By contracting to deliver energy without a minimum reference price, the developers must be expecting to make a better return based on the (uncertain) future electricity prices in 2025-2055 than from a fixed bet on the Capex of offshore wind in 2025 and the Opex in the 30 years after that.

The developers are, in effect, basing their bids on forecasts of the difference between the levelised cost of energy (LCOE) from offshore wind and Germany's wholesale electricity price in ten years' time and beyond.

Major electricity generators already have significant expertise in forecasting future energy markets and prices. These teams look to have had just as big an impact on their company's offshore-wind strategy as those looking at technology development and LCOE.

We have calculated the LCOE of the wind farms coming into operation in 2025 at all the sites, taking into account our expectations of technology and costs, published information and statements from the winning bidders, Dong Energy and EnBW. We also considered the following key site characteristics:

  • 30-40-metre water depths
  • 10.7-11.5m/s average wind speeds
  • 70-115km distances to port
  • 5-16km distances to grid connection at an offshore hub
  • 30-year project lifetime
  • 13MW turbines

Both bidders implied the use of much larger turbines than today's. This is in line with our expectations that such turbines will just be becoming available when these projects are built.

If we consider the two neighbouring Dong sites - OWP West and Borkum Riffgrund 2 West - together, we calculate an average LCOE (in today's terms) of just over EUR51/MWh at 6% cost of capital.

It is instructive to consider how different electricity prices achieved affect these returns. If the generated electricity were to be sold at an average price of just under EUR31/MWh, the project return rate will be 0%. If it could be sold at EUR60/MWh, returns increase to 8%.

Predicting future electricity prices is a complex area with many uncertainties. In comparison, we calculate that in 2025, new-build combined-cycle gas turbine technology (CCGT) — likely to be the cheapest available "conventional" technology in 2025 — will cost €60/MWh, assuming a CO2 price of €10/tonne.

When the wind blows, all wind farms are generating and short-term electricity prices fall. Indeed, in the current German market, we have seen instances of this effect pushing electricity prices into the negative for short periods in 2015, 2016 and 2017.

Increasing storage and interconnections will mitigate this effect to some degree. Even so, the average price achieved for offshore-wind-generated electricity is likely to be at a considerable discount below €60/MWh.

These projects do not provide electricity at "no cost", rather they will supply it at a little less than average market price. That assumes, however, that they are actually built.

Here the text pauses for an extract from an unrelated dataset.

7.554, 3.159], [2.123, 9.009, 3.179], [2.11, 10.489, 1.096], [0.003, 6.095, 5.241], [0.022, 7.538, 7.449], [2.117, 9.132, 7.429], [2.108, 10.483, 5.269], [4.245, -0.129, 1.071], [4.225, 1.471, 3.161], [6.432, 2.916, 3.18], [6.376, 4.529, 1.092], [4.181, -0.059, 5.298], [4.223, 1.464, 7.451], [6.373, 2.999, 7.43], [6.377, 4.523, 5.274], [4.181, 6.012, 1.129], [4.224, 7.551, 3.159], [6.368, 8.94, 3.121], [6.384, 10.494, 1.1], [4.243, 6.081, 5.236], [4.223, 7.537, 7.449], [6.374, 9.063, 7.494], [6.383, 10.49, 5.27]]}}, "superlattice_before_relaxing": {"cell_A": [[8.492, 0.0, 0.0], [0.0, 12.01, 0.0], [0.0, 0.0, 33.865]], "symbols": ["Ga", "P", "Ga", "P", "Ga", "Sb", "Ga", "Sb", "Ga", "P", "Ga", "Sb", "Ga", "Sb", "Ga", "Sb", "Ga", "Sb", "Ga", "Sb", "Ga", "Sb", "Ga", "Sb", "Ga", "Sb", "Ga", "Sb", "Ga", "Sb", "Ga", "Sb", "Ga", "P", "Ga", "P", "Ga", "Sb", "Ga", "Sb", "Ga", "P", "Ga", "Sb", "Ga", "Sb", "Ga", "Sb", "Ga", "Sb", "Ga", "Sb", "Ga", "Sb", "Ga", "Sb", "Ga", "Sb", "Ga", "Sb", "Ga", "Sb", "Ga", "Sb", "Cd", "S", "Cd", "S", "Cd", "Se", "Cd", "Se", "Cd", "S", "Cd", "S", "Cd", "Se", "Cd", "S", "Cd", "Se", "Cd", "Se", "Cd", "Se", "Cd", "Se", "Cd", "S", "Cd", "S", "Cd", "Se", "Cd", "Se", "Cd", "S", "Cd", "S", "Cd", "Se", "Cd", "Se", "Cd", "S", "Cd", "S", "Cd", "Se", "Cd", "S", "Cd", "Se", "Cd", "Se", "Cd", "Se", "Cd", "Se", "Cd", "S", "Cd", "S", "Cd", "Se", "Cd", "Se"], "positions_A": [[0.006, 0.124, 1.201], [0.032, 1.552, 3.134], [1.99, 3.01, 3.043], [2.057, 4.506, 1.12], [0.028, 0.158, 5.12], [0.021, 1.537, 7.409], [2.081, 3.156, 7.552], [2.077, 4.502, 5.249], [0.124, 5.996, 1.187], [0.031, 7.459, 3.134], [1.976, 8.877, 3.163], [2.073, 10.509, 1.107], [0.015, 6.119, 5.126], [0.025, 7.466, 7.403], [2.093, 9.046, 7.384], [2.072, 10.513, 5.218], [4.251, 11.965, 1.089], [4.231, 1.549, 3.142], [6.522, 2.884, 3.152], [6.397, 4.511, 1.102], [4.226, 12.007, 5.247], [4.214, 1.54, 7.417], [6.39, 3.037, 7.392], [6.427, 4.505, 5.222], [4.081, 5.847, 1.098], [4.226, 7.476, 3.145], [6.526, 8.847, 3.136], [6.429, 10.51, 1.105], [4.246, 5.962, 5.256], [4.22, 7.47, 7.42], [6.4, 9.008, 7.406], [6.424, 10.512, 5.22], [0.006, 0.124, 9.645], [0.032, 1.552, 11.578], [1.99, 3.01, 11.486], [2.057, 4.506, 9.564], [0.028, 0.158, 13.564], [0.021, 1.537, 15.852], [2.081, 3.156, 15.996], [2.077, 4.502, 13.693], [0.124, 5.996, 9.63], [0.031, 7.459, 11.578], [1.976, 8.877, 11.607], [2.073, 10.509, 9.551], [0.015, 6.119, 13.57], [0.025, 7.466, 15.846], [2.093, 9.046, 15.828], [2.072, 10.513, 13.662], [4.251, 11.965, 9.533], [4.231, 1.549, 11.585], [6.522, 2.884, 11.596], [6.397, 4.511, 9.546], [4.226, 12.007, 13.69], [4.214, 1.54, 15.861], [6.39, 3.037, 15.835], [6.427, 4.505, 13.666], [4.081, 5.847, 9.541], [4.226, 7.476, 11.589], [6.526, 8.847, 11.58], [6.429, 10.51, 9.549], [4.246, 5.962, 13.699], [4.22, 7.47, 15.863], [6.4, 9.008, 15.85], [6.424, 10.512, 13.664], [0.003, 11.936, 18.011], [0.024, 1.459, 20.047], [2.063, 2.986, 20.007], [2.115, 4.524, 17.981], [0.065, 12.005, 22.129], [0.023, 1.457, 24.336], [2.119, 3.069, 24.382], [2.115, 4.517, 22.165], [0.064, 6.025, 18.011], [0.021, 7.554, 20.047], [2.123, 9.009, 20.066], [2.11, 10.489, 17.984], [0.003, 6.095, 22.128], [0.022, 7.538, 24.336], [2.117, 9.132, 24.316], [2.108, 10.483, 22.156], [4.245, 11.881, 17.958], [4.225, 1.471, 20.048], [6.432, 2.916, 20.068], [6.376, 4.529, 17.979], [4.181, 11.951, 22.186], [4.223, 1.464, 24.339], [6.373, 2.999, 24.317], [6.377, 4.523, 22.162], [4.181, 6.012, 18.016], [4.224, 7.551, 20.047], [6.368, 8.94, 20.008], [6.384, 10.494, 17.988], [4.243, 6.081, 22.123], [4.223, 7.537, 24.336], [6.374, 9.063, 24.381], [6.383, 10.49, 22.158], [0.003, 11.936, 26.5], [0.024, 1.459, 28.536], [2.063, 2.986, 28.496], [2.115, 4.524, 26.47], [0.065, 12.005, 30.617], [0.023, 1.457, 32.825], [2.119, 3.069, 32.871], [2.115, 4.517, 30.653], [0.064, 6.025, 26.5], [0.021, 7.554, 28.535], [2.123, 9.009, 28.555], [2.11, 10.489, 26.472], [0.003, 6.095, 30.617], [0.022, 7.538, 32.825], [2.117, 9.132, 32.805], [2.108, 10.483, 30.645], [4.245, 11.881, 26.447], [4.225, 1.471, 28.537], [6.432, 2.916, 28.557], [6.376, 4.529, 26.468], [4.181, 11.951, 30.674], [4.223, 1.464, 32.827], [6.373, 2.999, 32.806], [6.377, 4.523, 30.651], [4.181, 6.012, 26.505], [4.224, 7.551, 28.535], [6.368, 8.94, 28.497], [6.384, 10.494, 26.477], [4.243, 6.081, 30.612], [4.223, 7.537, 32.825], [6.374, 9.063, 32.87], [6.383, 10.49, 30.647]]}, "superlattice_after_relaxing": {"cell_A": [[8.492, 0.0, 0.0], [0.0, 12.01, 0.0], [0.0, 0.0, 33.865]], "symbols": ["Ga", "P", "Ga", "P", "Ga", "Sb", "Ga", "Sb", "Ga", "P", "Ga", "Sb", "Ga", "Sb", "Ga", "Sb", "Ga", "Sb", "Ga", "Sb", "Ga", "Sb", "Ga", "Sb", "Ga", "Sb", "Ga", "Sb", "Ga", "Sb", "Ga", "Sb", "Ga", "P", "Ga", "P", "Ga", "Sb", "Ga", "Sb", "Ga", "P", "Ga", "Sb", "Ga", "Sb", "Ga", "Sb", "Ga", "Sb", "Ga", "Sb", "Ga", "Sb", "Ga", "Sb", "Ga", "Sb", "Ga", "Sb", "Ga", "Sb", "Ga", "Sb", "Cd", "S", "Cd", "S", "Cd", "Se", "Cd", "Se", "Cd", "S", "Cd", "S", "Cd", "Se", "Cd", "S", "Cd", "Se", "Cd", "Se", "Cd", "Se", "Cd", "Se", "Cd", "S", "Cd", "S", "Cd", "Se", "Cd", "Se", "Cd", "S", "Cd", "S", "Cd", "Se", "Cd", "Se", "Cd", "S", "Cd", "S", "Cd", "Se", "Cd", "S", "Cd", "Se", "Cd", "Se", "Cd", "Se", "Cd", "Se", "Cd", "S", "Cd", "S",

With final investment decisions not until after 2020, there is a chance that expectations could change regarding offshore wind LCOE and/or electricity prices post-2025, and it may no longer be economically viable to take the projects forward.

Jumping too far ahead?

While these headline-grabbing results have demonstrated the cost reductions coming through in offshore wind, I can't help reflecting that they add ambiguity to an already complex picture.

The approach of running an auction for capacity built so far ahead also perhaps places unreasonable weight on predictions of future technology capability and wholesale electricity prices.

The final business case could turn out to be very favourable (so consumers pay higher prices) or it becomes unviable and the project is not built, again ultimately to the consumer's detriment.

By all means, let's have strong plans about future auction volumes and timings that are kept to, but for now, the combination of a CfD and a project operational date mandated to be within a maximum of five years of the auction seem the best way forward for the industry, the energy supply and the consumer.

And before the rush to copy what has been done in Germany starts, it's worth remembering that this is an interim system for this and next year only.